**WHAT IS EXPECTED**
Only the lines below, from the one with "kept one structure)." through the one with "Q: What does PBEsol give for tetragonal", are to be written out, exactly.

· · ·

1. amorphous InGaZnO4 quenched at 3 K/ps, O atom (bonded to 1 Ga and 2 Zn; 2.45 Å from the defect) at an O vacancy holding one H (charge -1; as H on metal; the missing O was bonded to 1 Ga and 3 Zn; nearest metals Zn at 2.0 Å, Ga at 2.0 Å, In at 2.1 Å, Zn at 2.8 Å and Ga at 2.9 Å): HSE06 on r2SCAN geometries (remark: such values missed their lab check; a learned potential made the glass; metals trap two of the electrons, and in HSE06 such forms are almost never as stable as charge +1) quadrupole coupling C_Q of ¹⁷O 4.90 MHz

Computed values

DFT (LDA) predicts that PtIn4 (space group P4/nbm) (remark: doubtful) has a density of states within about 0.2 eV of the Fermi level of 0.377 states/eV per atom.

DFT results

Formula  Case  Theory  Remark  Molecular adsorption energy, E(surface + molecule) − E(surface) − E(molecule) [eV]
Si-H-terminated α-cristobalite SiO₂(101) (4.9 groups/nm²)  aniline adsorbed, supercell area of 1.63 nm²  HSE06-D3(BJ)//r2SCAN+rVV10  not checked against measurements  -0.55
β-Si₃N₄(0001) with surface group densities of 6.0 nm⁻² (OH) and 6.0 nm⁻² (NH)  tetrakis(dimethylamido)hafnium adsorbed, supercell area of 1.50 nm²  ωB97M-V//r2SCAN+rVV10  not checked against measurements; the slab has a lower form  -1.05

Computed values

compound & space group & functional & remark & ΔE_mix vs. C2/m Cs4IrO4 and C2/m Cs4IrS4 [meV per atom] \\
\hline
Cs4IrSO3 & Cm & LDA & doubtful: it includes the strain energy of another functional's geometry & 26.15 \\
{"formula": "ordered In0.75Ga0.25P", "sg": "P-4m2", "xc": "DFT (PBEsol)", "remark": "without LO-TO splitting", "highest optical phonon frequency at Γ [cm^-1]": 342}
{"formula": "Mn4Al3Si (manganese aluminum silicide)", "sg": "P4/mmm", "case": "+2.25% biaxial strain in the (001) plane", "xc": "DFT (PBEsol)", "remark": "without LO-TO splitting", "highest optical phonon frequency at Γ [cm^-1]": 356}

First-principles data

tetragonal Pu2Ni2Sn(100) (P4/mbm, No. 127), 3.5 Å film by PBEsol+SOC (remark: not the ground state) → workfunction 2.97 eV
tetragonal HfTiCu (P4/mmm, No. 123) by HISS → near-Fermi-level density of states (DOS, window half-width ≈ 0.2 eV) 0.361 states/eV per atom
tetragonal Ta4NbGe3(100) (I4/mcm, No. 140), 10.1 Å film by r²SCAN → near-Fermi-level density of states (DOS, window half-width ≈ 0.2 eV) 0.720 states/eV per atom
monoclinic Au5Sn2Sb2 (C2/m, No. 12) by N12 → near-Fermi-level density of states (DOS, window half-width ≈ 0.2 eV) 0.390 states/eV per atom
TiPt2Al4 (R-3m), (10-11) surface, 10.9 Å film by r²SCAN → surface formation energy 1.87 J m⁻²
monoclinic Mg2TaN3(010) (C2/m, No. 12), 9.2 Å film by HSE06 → electron affinity (EA) 3.59 eV
monoclinic Au4In3Sb (Cm, No. 8) by RPA@r2SCAN (remark: doubtful: it includes the strain energy of another functional's geometry) → excess enthalpy over a mechanical mixture of P21/m AuSb and P21/m AuIn 10.25 meV atom⁻¹
HfTi3As2P2 (P3m1), (11-20) surface, 5.3 Å film by HSE06 → calculated band gap 0.00 eV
Simulation summary

hybrid DFT (HSE06) predicts that Cd on the Zn site (Cd_{Zn}) in LiNbO3-type zinc metagermanate (1 of 8 replaced) has a substitution energy E_sub of 1.30 eV. hybrid DFT (HSE06) gives cubic CaHfIrGa (space group F-43m) a volume of 17.7 Å³/atom.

Formula  Space group  System  experiment  Theory  Remark  Result
SnSSe  -  free-standing 2D crystal  -  LDA+SOC  doubtful  ionization energy 6.43 eV
hexagonal Au-Pb compound AuPb  P6_3/mmc, No. 194  on the lattice of AuSn  -  r2SCAN meta-GGA  -  elastic tensor component C13 96.62 GPa; elastic tensor component C33 170.7 GPa; elastic tensor component C44 40.22 GPa; Poisson's ratio (Hill) 0.421
tetragonal Ba3AsClBr2  P4/mmm, No. 123  on the lattice of Sr3AsClBr2  -  HSE06 hybrid DFT  -  theoretical lowest direct bandgap 1.062 eV
tetragonal Au-Ni-Sn compound AuNiSn4  I-4m2, No. 119  -  -  PBEsol+DMFT  -  largest paramagnetic-state d-shell local moment at long times 0.082 μB; largest instantaneous d-shell moment m_inst 0.973 μB; quasiparticle mass renormalisation 1.127
monoclinic C4OS5  Pc, No. 7  -  volume = 18.66 Å³/atom (294 K, diffraction)  PET-MAD-S 1.6+D3(BJ) (machine-learned potential)  -  cell volume per atom 18.1 Å3/atom
tetragonal thallium nickel chloride (Tl2NiCl5)  I4mm, No. 107  -  -  MACE-MPA-0 (machine-learned potential)  -  cell volume per atom 30.1 Å3/atom
Mn2PtPdNi2  P4/mmm  -  -  r2SCAN meta-GGA  -  DOS near E_F (about ±0.2 eV) 0.556 states/eV per atom; near-E_F spin polarization -44.73 %; Hill-averaged shear modulus G_H 70.57 GPa; VRH Young's modulus 185.9 GPa; elastic tensor component C11 284.1 GPa; elastic tensor component C12 79.09 GPa
monoclinic Y-Ir-Ag-Al compound YIrAgAl5  C2/m, No. 12  -2% uniaxial strain along [010]  -  r2SCAN meta-GGA  -  a 8.536 angstrom; b 9.491 angstrom; lattice parameter c 8.078 angstrom; density 6.036 g/cc; nearest-neighbor distance averaged over all atoms 2.557 angstrom; shortest bond length from Ag to its first coordination sphere 2.507 angstrom
orthorhombic Ru-In-Pb compound Ru2In3Pb  Fmmm, No. 69  -  -  HSE03+SOC  -  theoretical band gap 0.00 eV
tetragonal CuCs5O2Te  P4/mmm, No. 123  -  -  GGA-PBEsol  -  m_e* 0.48 m₀
orthorhombic LaSO  Cmce, No. 64  -1.2% biaxial strain in the (010) plane  LaSO (Cmce): optical gap = 2.56 eV (the onset of absorption within the sulphur pairs, at an unstated temperature, by diffuse reflectance, on a powder)  r2SCAN meta-GGA  -  theoretical band gap 1.91 eV
tetragonal Y-Hg-Al compound YHg2Al2  I4/mmm, No. 139  -  -  GGA-PBEsol  -  DOS near E_F (about ±0.2 eV) 0.270 states/eV per atom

Simulation summary

* L12 Ir₃V: DFT-HSE06 formation energy -0.6 eV per atom
* CGe (P4₂/mnm, #136): DD-RSH-CAM calculated smallest direct gap 3.352 eV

Calculated properties

Task: estimate the PBEsol+DMFT result for a neutral iron antisite on the magnesium site in Ga2Ir2FeTi2Mg (space group No. 115) (32 atoms per supercell).
Answer: max. long-lived d moment (PM state) 0.861 Bohr magnetons and largest equal-time local magnetic moment of any d shell 1.874 Bohr magnetons

Task: estimate the rev-vdW-DF2 result for a bismuth atom occupying a selenium lattice site in CsPSSe2 (space group No. 71) (substitution level 1/16).
Answer: total spin moment ms of the cell 0.999 Bohr magnetons and largest local magnetic moment (spin contribution) 0.352 Bohr magnetons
DFT results

Nb₃Ti₂N₅ (#12); PBEsol; atomic volume 10.0 Å^3/atom
Sn₂SrSe₃ (#164); PBE0-1/3; calculated largest spacing between adjacent energy levels near the Fermi level 1.600 eV; calculated energy of the lowest unoccupied state relative to the highest occupied state 1.600 eV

DFT results

intermetallic CaRu2Ga3 in Cmcm, Pd_Ru, 1/8 substitution | PBEsol+DMFT | maximum long-time d-shell magnetic moment in the paramagnetic phase 0.111 μ_B | instantaneous d-shell moment (maximum over sites) 1.453 μ_B
TaW3S2Se6 in Pm, neutral W-on-Se antisite (site 5 of 6), 24-atom cell, from the pure elements | hybrid DFT (HSE06) (remark: doubtful: it includes the strain energy of another functional's geometry) | formation energy E_f 5.9 eV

Simulation summary

Task: estimate the SevenNet-l3i5 (machine-learned potential) result for K2HfHF5 [Amm2] (remark: doubtful: the cell and its end members may not have kept one structure).
Answer: energy of mixing from K2HfH6 and K2HfF6 in the P-62m structure 13.97 meV/atom

Task: estimate the SevenNet-l3i5 (machine-learned potential) result for tetragonal CuPt₈ [No. 139].
Answer: bulk modulus 216 GPa

Q: What does r2SCAN give for triclinic C₈CrTa₄WZr₂ [No. 2]?
A: The volume is 11.3 Å³/atom.

Q: What does PBEsol give for tetragonal AlCu₈Ga₃Y₂ [No. 115]?
A: The reflectance at 589 nm is 55.38 %, the refractive index at 589 nm is 3.445, the refractive index at 193 nm is 1.178 and the extinction coefficient at 193 nm is 1.957.

Task: estimate the r2SCAN result for a neutral Sr vacancy (VSr) in tetragonal Ir₄Sb₃SnSr₂ [No. 115] (supercell of 30 atoms).
Answer: mean outward shift of the defect site's first shell of neighbours -0.012 Å and largest shift of a host atom 0.075 Å

Q: What does GAM give for trigonal AuCuNi₂Sn₄(101̄0) [No. 164] (7.0-Å-thick slab) (remark: doubtful: it includes the strain energy of another functional's geometry)?
A: The surface energy is 0.71 J/m2.

Task: estimate the MACE-MPA-0 (machine-learned potential) result for monoclinic Ca₃Si₄Zn₂(010) [No. 12] (8.2-Å-thick slab).
Answer: surface energy 0.95 J/m2

Task: estimate the r2SCAN result for orthorhombic CoNi₂Ti₆W₃ [No. 65] (remark: doubtful: the cells may be in different spin or electronic states, so their differences needn't come from the stated change).
Answer: volume 14.6 Å³/atom

Task: estimate the HSE06 result for hexagonal Ag₂Au₃In(112̄0) [No. 187] (5.9-Å-thick slab) (remark: doubtful: it includes the strain energy of another functional's geometry).
Answer: surface energy 0.72 J/m2

Q: What does HISS give for orthorhombic GeS [Pnma]?
A: The calculated widest gap near the Fermi level is 1.965 eV and the calculated gap between filled and empty levels is 1.965 eV.
As measured, it has a band gap of 1.65 eV.

Q: What does r2SCAN give for Br on the Te site (BrTe) in stannite CdCu₂SiTe₄ [No. 121] (substitution level 1/16)?
A: The lattice constant a is 6.137 Å, the lattice constant c is 11.97 Å, the mean distance from the doped site to its 4 nearest neighbours is 2.757 Å and the change in volume per atom is 0.580 %.

Task: estimate the HSE06 result for monoclinic La₂Mg₃Pd₂ [No. 12].
Answer: density of states within about 0.2 eV of the Fermi level 0.490 states/eV per atom

Q: What does LDA give for orthorhombic AlIn₂N₂P(010) [No. 44] (5.0-Å-thick slab)?
A: The density of states within about 0.2 eV of the Fermi level is 0.208 states/eV per atom.

Q: What does HSE06 give for Ru on the Ti site (RuTi) in beta-AuTi₃ [No. 223] (substitution level 1/24)?
A: The density of states within about 0.4 eV of the Fermi level is 0.578 states/eV per atom.

Q: What does rMS-RPBEl give for As on the Mo site (AsMo) in monoclinic BaMoO₄ [No. 15] (substitution level 1/4) (remark: doubtful: it includes the strain energy of another functional's geometry)?
A: The substitution energy is 5.06 eV.

Q: What does PBEsol give for a neutral B interstitial (Bᵢ) in rhombohedral Rh₃SiY₂ [No. 166] (supercell of 24 atoms)?
A: The density of states within about 0.4 eV of the Fermi level is 0.480 states/eV per atom.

First-principles data

Mg2InSn (Cmmm)
functional: PET-OMat-S (machine-learned potential)
shear modulus (Hill average): 11.46 GPa
Young's modulus (Hill average): 31.59 GPa
highest zone-centre vibration of the computed cell: 204.3 cm⁻¹
energy of mixing from In3Sn and Mg3Sn in the Cmmm structure: -67.88 meV/atom

GaBiSb6Se4Te8, sheet
functional: PBE
remark: doubtful: it includes the strain energy of another functional's geometry
formation energy: -0.18 eV/atom

TeSe (C2), (100) surface, 11.0 Å film
functional: PBE
electron affinity: 4.69 eV

CoPt3Pd8Ni4 (R3m)
functional: EAM (force field)
shear modulus (Hill average): 57.58 GPa
Young's modulus (Hill average): 157.8 GPa
elastic constant C11: 300.0 GPa
elastic constant C12: 166.6 GPa
elastic constant C13: 149.0 GPa
elastic constant C33: 294.2 GPa

CdHg3Se2Te2 (Cmm2)
functional: LDA
shear modulus (Hill average): 14.17 GPa
Young's modulus (Hill average): 38.87 GPa
Poisson's ratio (Hill average): 0.372
longitudinal speed of sound in a polycrystal: 3.027 km/s
transverse speed of sound in a polycrystal: 1.367 km/s
elastic Debye temperature: 146.3 K

scandium vanadium boride ScVB₂ (No. 11)
functional: PET-OMat-S (machine-learned potential)
bulk modulus: 166 GPa

Nb-Ru-Al compound NbRu₂Al (No. 225)
functional: PBE
formation energy: -0.64 eV/atom

Mn-Co-Ni compound Mn₂CoNi (No. 123), (1 1 0) slab, 8.1 Å thick
functional: PBEsol
remark: doubtful
density of states within about 0.2 eV of the Fermi level: 1.139 states/eV per atom

Ba2SrCo3O6 (C2)
functional: r2SCAN
remark: doubtful: it includes the strain energy of another functional's geometry
formation energy: -1.93 eV/atom

O4 Si1 Ti1 (1 1 0) (No. 44), 9.7 Å thick
functional: HSE06
electron affinity: 5.07 eV

Cu1 La1 O1 S1 (No. 129), neutral H at an interstitial site, 32-atom simulation cell, +1% equibiaxial strain parallel to (001)
functional: PBEsol
largest shift of a host atom: 0.352 Å

Ca3MgF8 (Pm-3m)
functional: LDA
remark: doubtful: the cell and its end members may not have kept one structure
energy of mixing from CaF2 and MgF2 in the Fm-3m structure: 26.80 meV/atom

DFT results

reaction Ru(CH2CHCHCH2)(PhEt)* → Ru(CH2CHCHCH)(PhEt)* + H* on Ru(0001) precovered with 0.6 PhEt per nm², 1.59 nm² cell, PhEt: ethylbenzene by optB88-vdW//rev-vdW-DF2 (remark: the same calculation in rev-vdW-DF2 missed its lab check on clean surfaces' barriers; it binds differently on the clean surface) → transition-state destabilisation relative to the clean surface, both energies referenced to the gas (positive = less stable) 0.28 eV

{"formula": "AlCu₃Pd₃Fe", "sg": "P4̄m2", "case": "biaxially strained by +2.4% in the (001) plane", "xc": "PET-OMat-S (machine-learned potential)", "energy difference ΔE with respect to the unstrained lattice [meV per atom]": 6.814, "⟨σ∥⟩ (tension positive) [GPa]": 3.124}
{"formula": "ordered CdSnS₀.₅Se₁.₅", "sg": "R3m", "xc": "LDA", "bulk modulus B [GPa]": 70}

Calculated properties

SrZn11Ga in C2/m by r2SCAN => ε′(633 nm) -25, Im(ε) at 633 nm 37
AgCoSe2 in No. 11 by r2SCAN => ε′(633 nm) 12, Im(ε) at 633 nm 15
LaRhGeO in No. 129 by r2SCAN => ε′(633 nm) 7.4, Im(ε) at 633 nm 16
Ta5Ge in Cmmm by r2SCAN => ε′(633 nm) 0.44, Im(ε) at 633 nm 28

Calculated properties

## Cu2GdLa3O8 in #99
r2SCAN+U results
electrons per atom (filled shells, La 5d): 1.2
band centre from the valence band top (filled shells, La 5d): -2.15 eV
electrons per atom (filled shells, La 4f): 0.2
band centre from the valence band top (filled shells, La 4f): -1.13 eV
electrons per atom (filled shells, Gd 5d): 1.2
band centre from the valence band top (filled shells, Gd 5d): -2.20 eV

Calculated properties

DFT-PBEsol run on Al5Ru8Ti3 (I4mm), v_Al (q = 0) (site 5 of 5), periodic cell with 32 atoms finished: D(E) averaged from about 0.4 eV below to about 0.4 eV above E_F = 0.789 states/eV per atom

Computed values

BiBr3 (#12) ((001) biaxial strain, ε = +1%) was studied in DFT (LDA), where its calculated band gap equals 2.53 eV.

Within rev-vdW-DF2, 1T-PtS2 is found to have a calculated band gap of 0.18 eV. When it is measured, the band gap is 0.95 eV.

Within DD-RSH-CAM+SOC, Nb2Cu4TlKS8 (#6) is found to have a calculated band gap of 3.03 eV.

BaCsCO3F (#187) was studied in DD-r2SCANH, where its calculated band gap equals 8.37 eV.

ordered Rb0.5Li0.5GaS2 (#82) was studied in hybrid DFT (HSE06), where its calculated band gap equals 3.54 eV.

Mg3ZrTi2N6 (C2/m) was studied in r2SCAN+rVV10, where its calculated band gap equals 0.88 eV.

ordered Ge0.5Si0.5C (#160) was studied in hybrid DFT (HSE06), where its calculated band gap equals 2.26 eV.

Within DFT (r2SCAN), Rb2Cu2OSe (Amm2) is found to have a calculated band gap of 1.35 eV.

Within SOGGA11, HfSSe (#156) ((0001) biaxial strain, ε = -1%) is found to have a calculated band gap of 0.40 eV.

bridgmanite (MgSiO3) was studied in DFT (LDA), where its calculated band gap equals 5.95 eV. In the lab, MgSiO3 (enstatite, Pbca) shows a band gap of 8.8 eV (300 K, normal-incidence specular reflectance).

SnZr2Ag (#139) was studied in DFT (LDA), where its calculated band gap equals 0.00 eV.

C54 TiGe2 was studied in DFT (LDA), where its calculated band gap equals 0.00 eV. In the lab, it shows a band gap of 0 eV (metallic, no gap).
Calculated properties

Calculations on La3Zn2Al [P4/mmm] with DFT (r2SCAN) yield a minimum lanthanum–zinc bond distance d_min of 3.24 Å and a minimum lanthanum–aluminum bond distance d_min of 3.29 Å.
With r2SCAN+rVV10, we obtain for Th4SiPTe2 [P2/m] a minimum thorium–phosphorus bond distance d_min of 2.88 Å, a minimum thorium–silicon bond distance d_min of 2.91 Å and a minimum thorium–tellurium bond distance d_min of 3.25 Å.
With DFT (r2SCAN), we obtain for Mg₆RhGa₂ [P6̄2m, #189] a minimum magnesium–rhodium bond distance d_min of 2.64 Å and a minimum magnesium–gallium bond distance d_min of 2.89 Å.
Calculations on Ca₂Pd₅Ga₅ [Pmmm, #47] with DFT (r2SCAN) yield a minimum palladium–gallium bond distance d_min of 2.55 Å and a minimum calcium–palladium bond distance d_min of 2.92 Å.
Calculations on LaPt₄Al₃ [R3̄m, #166] with DFT (r2SCAN) yield a minimum platinum–aluminum bond distance d_min of 2.50 Å and a minimum lanthanum–platinum bond distance d_min of 3.16 Å.
Calculations on Ba8BiAs3I4 [R-3m] with r2SCAN+rVV10 yield a minimum barium–arsenic bond distance d_min of 3.27 Å, a minimum barium–bismuth bond distance d_min of 3.39 Å and a minimum barium–iodine bond distance d_min of 3.62 Å.
With DFT (r2SCAN), we obtain for MgPdIn [I4mm] a minimum magnesium–palladium bond distance d_min of 2.77 Å and a minimum palladium–indium bond distance d_min of 2.86 Å.
With DFT (r2SCAN), we obtain for ZrSn [Pnma, #62] a minimum zirconium–tin bond distance d_min of 2.90 Å.
Calculations on Ti₄VFe [C2/m, #12] with DFT (r2SCAN) yield a minimum titanium–iron bond distance d_min of 2.48 Å and a minimum titanium–vanadium bond distance d_min of 2.68 Å.
With DFT (r2SCAN), we obtain for TiCu₅Sn₂ [P4/mmm, #123] a nearest-neighbour spacing d(Cu–Cu) of 2.63 Å, a minimum copper–tin bond distance d_min of 2.63 Å and a minimum titanium–copper bond distance d_min of 2.74 Å.
With DFT (r2SCAN), we obtain for potassium metasilicate [Cmce, #64] a minimum silicon–oxygen bond distance d_min of 1.60 Å and a minimum potassium–oxygen bond distance d_min of 2.68 Å.
Calculations on BaMg₄Ga [Pmma, #51] with DFT (r2SCAN) yield a minimum magnesium–gallium bond distance d_min of 2.71 Å and a minimum barium–gallium bond distance d_min of 3.38 Å.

· · ·

**SOLUTION TO THIS PROBLEM**
Task: estimate the SevenNet-l3i5 (machine-learned potential) result for K2HfHF5 [Amm2] (remark: doubtful: the cell and its end members may not have kept one structure).
Answer: energy of mixing from K2HfH6 and K2HfF6 in the P-62m structure 13.97 meV/atom

Task: estimate the SevenNet-l3i5 (machine-learned potential) result for tetragonal CuPt₈ [No. 139].
Answer: bulk modulus 216 GPa

Q: What does r2SCAN give for triclinic C₈CrTa₄WZr₂ [No. 2]?
A: The volume is 11.3 Å³/atom.

Q: What does PBEsol give for tetragonal AlCu₈Ga₃Y₂ [No. 115]?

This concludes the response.